A comprehensive search engine implementation built as part of a Data Structures and Algorithms project. This system demonstrates core search engine concepts including forward indexing, inverted indexing, barrreling, query processing, and ranked retrieval using the NELA-GT-2022 dataset.
This search engine processes approximately 100,000 news articles from the NELA-GT-2022 dataset and provides efficient search functionality through a web interface. The system implements fundamental search engine algorithms and data structures to deliver fast and relevant search results.
- Document Processing: Automated text preprocessing with tokenization, stemming, and stop-word removal
- Forward Indexing: Efficient document-to-term mapping with frequency and position information
- Inverted Indexing: Term-to-document mapping with barreling for scalable storage
- Query Processing: Natural language query parsing and processing
- Ranked Retrieval: Relevant document ranking based on term frequency and document matching
- Web Interface: User-friendly search interface with document upload capability
- Real-time Processing: Live document upload and indexing functionality
-
Forward Indexer (forward_indexer.py)
- Processes raw documents and creates forward index
- Implements text preprocessing (tokenization, stemming, stop-word removal)

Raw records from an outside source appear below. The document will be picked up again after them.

First-principles data

When the reaction Mo((CH3)3CN)(N(CH3)2)2* → Mo((CH3)3CN)(N(CH3)2)* + N(CH3)2* on Si-terminated Mo3Si(110) is calculated with harmonic transition-state theory on rev-vdW-DF2 (remark: this method missed its lab check on barriers), the log10(k_f/s⁻¹) at 200 °C is 9.8, the log10(k_f/s⁻¹) at 300 °C is 10.3, the log10(k_f/s⁻¹) at 400 °C is 10.7 and the log10 k_b (s⁻¹ per site, unit coverages) at 300 °C is 4.0.
When SiMe3(NMe2) adsorbed on bare rutile SnO2(110) (coverage 0.78 per nm², intact) is calculated with rev-vdW-DF2//r2SCAN+rVV10 (remark: not checked against measurements; depends on the slab's thickness; at best metastable, as a reacted form is lower in r2SCAN+rVV10), the ΔE_ads (negative means binding) is -1.44 eV.
We ran LAK on r2SCAN geometries on a Zn atom (bonded to 4 O; 3.84 Å from the defect) at an O vacancy holding one H (charge -1; as H on metal; the missing O was bonded to 2 Ga and 2 Zn; nearest metals Ga at 1.5 Å, Ga at 1.6 Å, Zn at 1.9 Å, Zn at 2.4 Å and Zn at 2.9 Å) in a-GaZnO (Ga:Zn = 1:1) (remark: such values missed their lab check; a learned potential made the glass; metals trap two of the electrons, and in HSE06 such forms are almost never as stable as charge +1) and found that its ⁶⁷Zn quadrupole coupling C_Q (eQV_zz/h) is -21.9 MHz.
We ran PBEsol on ZrO2:Lu (Pca2₁, 6.25% cation-site substitution, 1.56% of O sites vacant for charge balance) ((111) film at 0% biaxial strain, one quasi-random Zr30Lu2O63 cell) (remark: not checked against measurements) and found that its lattice parameter a is 5.256 angstrom, its b-axis lattice constant is 5.060 angstrom and its cell parameter c is 5.101 angstrom.
We ran r2SCAN+rVV10 on a stack of MoS2, WS2 and WS2 (bottom to top) in AbA CaC BcB stacking (sites lettered from the bottom, anions in capitals, strained to a common lattice) (remark: not checked against measurements) and found that its wavefunction weight on layer 2 from the bottom at the conduction band edge E_c is 0.00 % and its wavefunction weight on layer 3 from the bottom at the conduction band edge E_c is 0.00 %.
We ran ωB97M-V/C-PCM//B3LYP-D4 on the aqueous cleavage of the Ge-H bond of Ge(SiH3)2(OH)-H (a cluster model of SiGe) by OH⁻ (3 further explicit waters, etchant at 1 mol/L, associative path) (remark: this method missed its lab check) and found that its Gibbs energy change ΔG for forming the prereaction complex from the separated reactants at 25 °C is 8.3 kJ mol⁻¹, its Gibbs free energy of the first transition state (Ge-O bond formation and H transfer) relative to the separated reactants at 25 °C is 28.8 kJ mol⁻¹, its G_rel of the 1st intermediate (adduct, T = 25 °C, referenced to separated reactants) is 23.9 kJ mol⁻¹, its Gibbs free energy of the second intermediate (bond cleaved, new group on the central atom) relative to the separated reactants at 25 °C is 80.1 kJ mol⁻¹, its relative Gibbs energy of the third transition state (hydrogen transfer, 25 °C, separated reactants = 0) is 82.9 kJ mol⁻¹ and its relative Gibbs energy of the post-reaction complex (25 °C, separated reactants as zero) is 2.9 kJ mol⁻¹.
We ran HISS on near-interface V_O for SiO2 on the polar c-plane faces of 4H-SiC (5.2 Å into the amorphous SiO2 from interface 1, the Si face, (0001), of 4H-SiC against SiO2, total charge 0, reaction: Si-Si + H2O → Si-OH + H-Si) (remark: one path at one site in one model; not checked against measurements) and found that its E_IS − E(site⁰) − E(H2O, gas) is 0.02 eV, its apparent activation energy relative to the separated neutral site and gas-phase H2O is 1.28 eV and its E_FS relative to neutral site + H2O(g) is -2.26 eV.
When the surface obtained by adsorbing 6.0 HBr per nm² on bare a-InGaZnO4 (1.16 nm² cell) is calculated with r2SCAN+rVV10 (remark: a rebuilt layer, which a real surface needn't reach; one patch of a glass that a learned potential made), the mean net atomic charge (Bader) before modification, surface Zn that gains 1 added Br neighbours is 1.29 e, the avg. Bader partial charge, surface Zn carrying 1 added Br, after modification is 1.28 e, the mean interatomic distance, prior to modification, along the Zn–O back bonds that stay intact, for surface Zn binding 1 added Br is 1.943 angstrom and the mean bond distance from surface Zn carrying 1 added Br to its back-bonded O neighbours, intact bonds, after modification is 1.990 angstrom.
When the etch step CF4(g) → CF3 (on 1 Hf and 1 O) + F (on 2 Hf) (CF4 breaking its C-F bond) on m-HfO2(001), clean surface (1.06 nm² cell) is calculated with HSE06-D3(BJ)//r2SCAN+rVV10 (remark: not checked against measurements; the surface is metastable, as it has a lower form), the barrier height measured from the adsorbed state is 1.85 eV, the transition-state energy relative to the separated reactants is 1.61 eV, the E_b,rev is 4.42 eV and the overall energy barrier (largest energy rise from any state to any later state) is 1.85 eV.
We ran RPBE//rev-vdW-DF2 on the reaction O2* → 2 O* on Ru(0001) precovered with 1.3 dmbd per nm² (1.59 nm² cell, dmbd: 2,3-dimethylbutadiene) and found that its reverse activation barrier from the separately adsorbed products is 3.73 eV.
We ran ωB97M-V//ωB97X-D3(BJ) on the gas-phase ion-pair formation e⁻ + GaH(OEt) → Ga(OEt)⁺ + H⁻ + e⁻ (remark: not checked against measurements) and found that its thermochemical reaction threshold ΔE(0 K) is 9.03 eV.
We ran transition-state theory on optB88-vdW//r2SCAN+rVV10 on bis(cyclopentadienyl)dimethylhafnium adsorbed on a full inhibitor layer of butylphosphonic acid (bound by BuPO3H2 + OH* → PC4H10O3* + H2O; 3.4 per nm²), less one molecule per cell, on amorphous SiO2 surface bearing 4.1 OH groups per nm² (1.45 nm² cell) (remark: not checked against measurements; one patch of a glass that a learned potential made; the slab has a lower form; with estimated vibrations) and found that its Arrhenius parameter E_a of molecular desorption at 250 °C is 1.03 eV, its log10 of the molecular desorption rate constant in s⁻¹ at 150 °C is 5.5, its log10 of the molecular desorption rate constant in s⁻¹ at 250 °C is 7.9 and its log10 of the molecular desorption rate constant in s⁻¹ at 350 °C is 9.5.
We ran r2SCAN ΔSCF on Si-site P complexed with the H interstitial in disilicon dinitride oxide (Si2N2O) [Cmc2_1] (charge 0, atom: O with 1 P at 1.61 Å and 1 Si at 1.65 Å, 1.6 Å from the defect) (remark: such values missed their lab check) and found that its O 1s core-electron binding energy shift (ΔCEBE) relative to the pristine lattice is 0.15 eV, its initial-state O 1s binding-energy shift with respect to the pristine crystal is 0.36 eV and its ΔE_B(O 1s) due to final-state effects (vs. the pristine host) is -0.21 eV.
When the reaction CH3N(C)CH2CN(CH3)CH3* → CH3N(C)CH2CN(CH2)CH3* + H* on Ni(111) is calculated with r2SCAN+rVV10//rev-vdW-DF2 (remark: not checked against measurements), the reaction energy with each species adsorbed separately is -0.01 eV.
When the gas-phase reaction InH2(iBu) → InH + isobutane is calculated with r2SCAN-D4//PBE0-D3(BJ) (remark: not checked against measurements), the enthalpy of activation at 298 K (one step) is 184.0 kJ mol⁻¹.
When thermal ALD of TiSi2 on Si-terminated C54-TiSi2(111) from TiCpCl3, then SiH3N(CH3)2 (doses: 10 Pa for 2 s then 100 Pa for 10 s, with 5 s purges) is calculated with a mean-field microkinetic model on r2SCAN+rVV10//rev-vdW-DF2 (worse than guessing on published processes) (remark: this model missed its lab check; the model has no sink for the precursor's carbon, so any that stays limits growth; saturation is unsure, as dense layers rebuild the surface; no growth of TiSi2, with solid SiC favoured; that may be false, as this functional puts deposition too far uphill; not yet steady), the net GPC (Si, 100 °C) is 0.00 atoms/nm², the net GPC (Ti, 100 °C) is 0.00 atoms/nm², the net GPC (Si, 400 °C) is 0.0080 atoms/nm² and the net GPC (Ti, 400 °C) is 0.00 atoms/nm².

- Generates word frequency and position mappings
- Uses NLTK library for natural language processing
-
Inverted Indexer (inverted_indexer.py)
- Creates inverted index from forward index
- Implements barreling strategy for distributed storage
- Uses 2000 barrels for efficient data distribution
- Provides incremental index updates
-
Query Processor (querytest.py, newquerytest.py)
- Handles user search queries
- Implements query preprocessing and stemming
- Performs document retrieval and ranking
- Returns relevant results with document URLs
-
Web Backend (backend.py)
- Flask-based web server
- RESTful API endpoints for search and upload
- Real-time document processing with WebSocket support
- Integration with indexing modules
-
Barreling System (newbarreling.py)
- Distributed storage strategy for large-scale indexing
- Hash-based barrel assignment
- Efficient retrieval from multiple index files
- Backend: Python 3.x, Flask, Flask-SocketIO
- Natural Language Processing: NLTK (Natural Language Toolkit)
- Data Storage: JSON-based file system
- Frontend: HTML5, CSS3, JavaScript
- Text Processing: SnowballStemmer, WordNet Lemmatizer
- Dataset: NELA-GT-2022 (News Landscape Dataset)